4. Use better passwords
We all know the importance of using strong passwords and not re-using them. But it can be difficult, since strong passwords are so much harder to remember. There are three things to try to make your life easier:
- Think in terms of passphrases instead of passwords. A sentence of eight random words is easier to remember - and type - than a password of eight random characters, but it's just as hard to crack.
- Consider using a password manager. Don't save your passwords in your web browser, use a dedicated password manager instead. This saves all your logins under a single, more secure password. With BT Broadband, the True Key offers exactly this feature and is worth trying out. Alternatively, take a look at LastPass or 1Password, both of which are free.
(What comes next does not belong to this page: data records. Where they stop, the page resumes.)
Relaxed structures: InGaZnO4

One point defect at a time was put into InGaZnO4: Zn interstitial; Ag interstitial. The perfect cell has 28 atoms. Its lattice was held, and the atoms relaxed.

A neutral Zn interstitial in InGaZnO4 (R3m), 28-atom cell, relaxed in r2SCAN (VASP):
{"group": "R3m", "cell": {"a": 6.638, "c": 25.807}, "sites": [["Ga", "3a", 0, 0, 0.4306], ["Ga", "9b", 0.0088, 0.5044, 0.4287], ["In", "3a", 0, 0, 0.184], ["In", "9b", 0.0018, 0.5009, 0.2165], ["O", "3a", 0, 0, 0.1], ["O", "3a", 0, 0, 0.3498], ["O", "3a", 0, 0, 0.5049], ["O", "3a", 0, 0, 0.9221], ["O", "9b", 0.007, 0.5035, 0.0904], ["O", "9b", 0.0349, 0.5174, 0.5017], ["O", "9b", 0.1731, 0.3462, 0.6883], ["O", "9b", 0.1791, 0.3581, 0.2605], ["Zn", "3a", 0, 0, 0.2748], ["Zn", "3a", 0, 0, 0.9962], ["Zn", "9b", 0.1781, 0.3562, 0.3362]]}

A neutral Zn interstitial in InGaZnO4 (R3m), 28-atom cell, relaxed in PBEsol (VASP):
{"group": "R3m", "cell": {"a": 6.635, "c": 25.799}, "sites": [["Ga", "3a", 0, 0, 0.4311], ["Ga", "9b", 0.0085, 0.5043, 0.4286], ["In", "3a", 0, 0, 0.1841], ["In", "9b", 0.0017, 0.5008, 0.2164], ["O", "3a", 0, 0, 0.0999], ["O", "3a", 0, 0, 0.3506], ["O", "3a", 0, 0, 0.5054], ["O", "3a", 0, 0, 0.9219], ["O", "9b", 0.0066, 0.5033, 0.0906], ["O", "9b", 0.0323, 0.5161, 0.502], ["O", "9b", 0.173, 0.346, 0.6881], ["O", "9b", 0.176, 0.352, 0.2598], ["Zn", "3a", 0, 0, 0.2756], ["Zn", "3a", 0, 0, 0.9959], ["Zn", "9b", 0.178, 0.356, 0.3362]]}

A neutral Ag interstitial in InGaZnO4 (R3m), 28-atom cell, relaxed in r2SCAN (VASP):
{"group": "R3m", "cell": {"a": 6.638, "c": 25.807}, "sites": [["Ag", "3a", 0, 0, 0.6227], ["Ga", "3a", 0, 0, 0.4352], ["Ga", "9b", 0.167, 0.3341, 0.7641], ["In", "3a", 0, 0, 0.2097], ["In", "9b", 0.1708, 0.3417, 0.5469], ["O", "3a", 0, 0, 0.0997], ["O", "3a", 0, 0, 0.3597], ["O", "3a", 0, 0, 0.5091], ["O", "3a", 0, 0, 0.9226], ["O", "9b", 0.0012, 0.5006, 0.0969], ["O", "9b", 0.0058, 0.5029, 0.5054], ["O", "9b", 0.0256, 0.5128, 0.9227], ["O", "9b", 0.1696, 0.3392, 0.6887], ["Zn", "3a", 0, 0, 0.9981], ["Zn", "9b", 0.0227, 0.5113, 0.0039]]}

A neutral Ag interstitial in InGaZnO4 (R3m), 28-atom cell, relaxed in PBEsol (VASP):
{"group": "R3m", "cell": {"a": 6.635, "c": 25.799}, "sites": [["Ag", "3a", 0, 0, 0.622], ["Ga", "3a", 0, 0, 0.4352], ["Ga", "9b", 0.167, 0.334, 0.7641], ["In", "3a", 0, 0, 0.2095], ["In", "9b", 0.1708, 0.3416, 0.5471], ["O", "3a", 0, 0, 0.0998], ["O", "3a", 0, 0, 0.3595], ["O", "3a", 0, 0, 0.5091], ["O", "3a", 0, 0, 0.9227], ["O", "9b", 0.0012, 0.5006, 0.0968], ["O", "9b", 0.006, 0.503, 0.5055], ["O", "9b", 0.0262, 0.5131, 0.9229], ["O", "9b", 0.1697, 0.3394, 0.6886], ["Zn", "3a", 0, 0, 0.9981], ["Zn", "9b", 0.022, 0.511, 0.0039]]}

- Use two factor authentication. A large and growing number of services offer two factor authentication. When you log in you need to enter both your password and a second, unique code sent to your phone via an app or text message. It's a lot more secure.
5. Keep an eye on your privacy
Finally, keep an eye on how much information you're sharing online. If you use social networks you're probably sharing a lot more than you realise. Check the Privacy section in Facebook and other services to lock them down, and make sure your kids do this, too.
And speaking of kids, most broadband providers offer some form of parental controls that you can use to manage what people can see, or how long they can go online. These are worth setting up, but remember that they are by no means foolproof.